The legitimate pope, Innocent II, did not recognise this title and many of Roger's peninsular vassals took exception to his exercising royal authority over them. Over the decade of the 1130s, Roger defeated his vassals one by one until in 1137, the Emperor Lothair II came down with the pope and conquered most of the south. Lothair's death deprived the southern barons of their support, however, and Roger quickly reconquered his territories and in 1139 the papal-imperial duke of Apulia, Ranulf of Alife, died.
Innocent and the dispossessed Prince Robert II of Capua marched to reassert their authority.
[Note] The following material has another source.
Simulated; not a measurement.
{"formula": "IrSbS", "space_group": "Pca2_1", "property": "phonon spectrum", "method": {"name": "harmonic phonons by finite displacements in r²SCAN", "program": "The DFT code for the forces and phonopy 4.13 for the interpolation, with our own scripts for the force constants and sums", "known_error": "In our tests of r²SCAN on insulators without moments, the highest optical frequency at Γ, without any longitudinal shift, was typically 1.3% from the measured one (91 crystals) and the entropy at 298 K 1.2% (62), with nine in ten within about 6 and 4%, but one soft polar mode was 30% too low."}, "notes": ["The force constants are from frozen waves at 8 distinct wavevectors, on a superlattice that is at least 12 Å across.", "The LO–TO splitting is from Born charges and ε∞ found by perturbation theory with r²SCAN.", "The sums over the modes are given whether or not the crystal survives to each temperature, and leave out anharmonicity and thermal expansion.", "An instability between the calculated wavevectors could be missed, as could a weak one to a uniform strain.", "The Debye temperature is that of a Debye spectrum with the same mean frequency, and can lie far from the usual one, which rests on the sound waves.", "The dispersion's lines are in the reciprocal axes of the conventional cell, and run from Γ up to the wave that doubles the primitive cell. A point with * is interpolated, which is least sure for the lowest branches, and can make a real mode imaginary. At ζ = 0 the longitudinal modes have their shift for that direction.", "Wavevectors q are in the reciprocal axes of the conventional cell.", "The values leave out spin–orbit coupling.", "The remaining notes are on the crystal's structure and ground state.", "The gap in r²SCAN is typically 20 to 30% too narrow, by our tests."], "values": {"has_imaginary_modes": false, "highest_frequency_cm-1": 365, "optical_frequencies_at_gamma_cm-1": [109, 110, 111, 113, 120, 124, 152, 155, 158, 166, 170, 171, 178, 200, 203, 207, 208, 209, 230, 230, 231, 282, 293, 299, 301, 305, 321, 322, 329, 349, 360, 363, 365], "frequencies_at_zone_boundary_cm-1": {"q = (0, 1/2, 0)": [69, 69, 78, 84, 119, 120, 120, 136, 136, 149, 151, 152, 155, 162, 165, 168, 203, 203, 207, 209, 216, 226, 227, 236, 276, 288, 301, 308, 308, 321, 321, 326, 349, 359, 361, 363], "q = (1/2, 0, 0)": [71, 71, 77, 77, 117, 117, 132, 132, 138, 138, 145, 145, 160, 160, 170, 170, 202, 202, 213, 213, 219, 219, 234, 234, 286, 286, 302, 302, 311, 311, 321, 321, 355, 355, 363, 363], "q = (0, 0, 1/2)": [73, 73, 75, 75, 123, 123, 123, 123, 137, 137, 141, 141, 167, 167, 169, 169, 204, 204, 205, 205, 230, 230, 232, 232, 291, 291, 294, 294, 306, 306, 328, 328, 355, 355, 362, 362], "q = (1/2, 1/2, 0)": [90, 90, 105, 105, 116, 116, 128, 128, 134, 134, 146, 146, 156, 156, 162, 162, 200, 200, 213, 213, 216, 216, 230, 230, 293, 293, 308, 308, 312, 312, 323, 323, 357, 357, 363, 363], "q = (0, 1/2, 1/2)": [95, 95, 101, 101, 115, 115, 122, 122, 134, 134, 146, 146, 160, 160, 163, 163, 202, 202, 204, 204, 225, 225, 229, 229, 296, 296, 298, 298, 312, 312, 327, 327, 357, 357, 363, 363], "q = (1/2, 0, 1/2)": [103, 103, 103, 103, 111, 111, 111, 111, 139, 139, 139, 139, 165, 165, 165, 165, 202, 202, 202, 202, 231, 231, 231, 231, 297, 297, 297, 297, 317, 317, 317, 317, 360, 360, 360, 360], "q = (1/2, 1/2, 1/2)": [110, 110, 110, 110, 115, 115, 115, 115, 135, 135, 135, 135, 164, 164, 164, 164, 197, 197, 197, 197, 229, 229, 229, 229, 304, 304, 304, 304, 323, 323, 323, 323, 363, 363, 363, 363]}, "dispersion_cm-1": {"(ζ, 0, 0)": {"ζ = 0": [0, 0, 0, 109, 110, 111, 115, 120, 124, 152, 155, 158, 166, 170, 171, 182, 200, 207, 208, 209, 216, 230, 231, 237, 282, 293, 299, 301, 305, 321, 322, 329, 349, 360, 363, 365], "ζ = 1/4*": [38, 39, 72, 98, 104, 119, 121, 123, 126, 148, 153, 154, 163, 166, 169, 177, 202, 203, 209, 213, 217, 223, 234, 235, 283, 291, 300, 303, 304, 318, 321, 327, 351, 357, 363, 364], "ζ = 1/2": [71, 71, 77, 77, 117, 117, 132, 132, 138, 138, 145, 145, 160, 160, 170, 170, 202, 202, 213, 213, 219, 219, 234, 234, 286, 286, 302, 302, 311, 311, 321, 321, 355, 355, 363, 363]}, "(0, ζ, 0)": {"ζ = 0": [0, 0, 0, 110, 111, 111, 113, 120, 124, 152, 155, 158, 166, 170, 176, 178, 200, 203, 207, 208, 209, 230, 230, 248, 282, 293, 299, 301, 305, 321, 322, 329, 349, 360, 363, 365], "ζ = 1/4*": [39, 39, 73, 102, 104, 116, 119, 125, 126, 152, 153, 158, 161, 166, 172, 173, 201, 203, 207, 209, 211, 228, 229, 243, 279, 291, 300, 304, 306, 321, 322, 328, 349, 360, 363, 363], "ζ = 1/2": [69, 69, 78, 84, 119, 120, 120, 136, 136, 149, 151, 152, 155, 162, 165, 168, 203, 203, 207, 209, 216, 226, 227, 236, 276, 288, 301, 308, 308, 321, 321, 326, 349, 359, 361, 363]}, "(0, 0, ζ)": {"ζ = 0": [0, 0, 0, 109, 110, 113, 113, 120, 124, 152, 155, 158, 170, 170, 171, 178, 200, 203, 208, 209, 228, 230, 230, 231, 282, 293, 299, 301, 305, 321, 322, 329, 349, 360, 363, 365], "ζ = 1/4*": [38, 39, 71, 102, 103, 116, 119, 120, 129, 149, 151, 151, 168, 169, 170, 173, 202, 204, 207, 207, 228, 231, 231, 231, 285, 292, 296, 301, 301, 317, 323, 329, 351, 360, 361, 364], "ζ = 1/2": [73, 73, 75, 75, 123, 123, 123, 123, 137, 137, 141, 141, 167, 167, 169, 169, 204, 204, 205, 205, 230, 230, 232, 232, 291, 291, 294, 294, 306, 306, 328, 328, 355, 355, 362, 362]}}, "density_of_states": {"bin_width_cm-1": 20, "percent_of_modes": [0, 0, 1, 2, 5, 10, 8, 8, 10, 1, 11, 10, 0, 0, 7, 10, 6, 5, 6]}, "mean_frequency_cm-1": 213, "mean_frequency_by_element_cm-1": {"Ir": 148, "Sb": 178, "S": 313}, "debye_temperature_of_the_mean_frequency_K": 408, "widest_gap_cm-1": 28, "branch_groups": [{"branches": 16, "range_cm-1": [0, 182], "kinetic_energy_percent": {"Ir": 59, "Sb": 36}}, {"branches": 8, "range_cm-1": [196, 248], "kinetic_energy_percent": {"Sb": 72, "Ir": 27}}, {"branches": 8, "range_cm-1": [276, 329], "kinetic_energy_percent": {"S": 94}}, {"branches": 4, "range_cm-1": [349, 365], "kinetic_energy_percent": {"S": 92}}], "zero_point_energy_meV_per_atom": 39.6, "vibrational_free_energy_meV_per_atom": {"50 K": 39, "100 K": 37, "200 K": 23, "298 K": -2, "600 K": -118, "1000 K": -331}, "vibrational_entropy_J_per_K_mol_atoms": {"50 K": 1.9, "100 K": 7.8, "200 K": 19.5, "298 K": 28.1, "600 K": 44.6, "1000 K": 57.1}, "isochoric_heat_capacity_J_per_K_mol_atoms": {"50 K": 4.7, "100 K": 12.8, "200 K": 20.2, "298 K": 22.6, "600 K": 24.3, "1000 K": 24.7}, "isochoric_specific_heat_at_298_K_J_per_g_K": 0.196, "mean_on_site_force_constant_N_per_m": {"Ir": 279, "Sb": 252, "S": 190}, "rms_displacement_along_one_axis_at_298_K_Å": {"Ir": 0.052, "Sb": 0.056, "S": 0.062}, "rms_displacement_along_one_axis_at_0_K_Å": {"Ir": 0.026, "Sb": 0.03, "S": 0.043}, "rms_displacement_by_axis_at_298_K_Å": {"Ir": {"a": 0.053, "b": 0.051, "c": 0.054}, "Sb": {"a": 0.056, "b": 0.057, "c": 0.056}, "S": {"a": 0.062, "b": 0.061, "c": 0.063}}}, "structure": {"cell": {"a": 6.079, "b": 6.066, "c": 6.079}, "sites": [["Ir", "4a", 0.0093, 0.2347, 0], ["Sb", "4a", 0.1194, 0.6344, 0.1166], ["S", "4a", 0.118, 0.1266, 0.3795]], "relaxed_in": "r²SCAN", "starting_structure": "a calculated one from the Materials Project"}, "ground_state": {"method": "r²SCAN", "program": "dft", "energy_above_hull_meV_per_atom": 0, "magnetic_order": "none"}, "notes_on_the_results": {"notes": ["The optical frequencies at Γ are without the shift of the longitudinal modes, which takes none above the highest.", "The zone's boundary is listed only where a wave doubles the cell. The softest mode there has 51% of its kinetic energy on Ir and 46% on Sb, and moves the atoms mostly along c. Sb moves furthest."]}, "run_times": {"this_property": ["r²SCAN single point (12 atoms, 128 k-points): 26 s on 4 vCPUs (AMD EPYC).", "r²SCAN single point, 81 runs: from 9 s (12 atoms, 128 k-points) to 48 s (24 atoms, 64 k-points) on 16 vCPUs, summing to 34 min.", "r²SCAN DFPT permittivity and Born charges with their ground state (12 atoms, 96 k-points, further k-points of its own for the field's response): 48 s on 16 vCPUs (AMD EPYC).", "phonopy, phonon spectrum and thermal properties from given force constants (12 atoms): 3 s on 4 vCPUs (AMD EPYC).", "phonopy, phonon density of states from given force constants (12 atoms): 2 s on 4 vCPUs (AMD EPYC).", "phonopy, phonon dispersion from given force constants (12 atoms): 2 s on 4 vCPUs (AMD EPYC).", "Together these used 9.3 vCPU-hours."]}}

At Galluccio, Roger's son ambushed the papal troops with only a thousand knights and captured the pope and his entourage. Three days later, on July 25 at Mignano, Innocent confirmed the elder Roger as rex Siciliae ducatus Apuliae et principatus Capuae and invested him with his titles. He also invested his son as duke, and another son, Alfonso, as prince of Capua.
In 1143, Innocent refused to recognise the treaty, but Roger sent Robert of Selby to march on papal Benevento. Mignano was reaffirmed. In 1156, by the Treaty of Benevento, the tribute to the pope of 600 schifati agreed upon by Roger II in 1139 was affirmed and another 400 schifati was added for newly-conquered lands.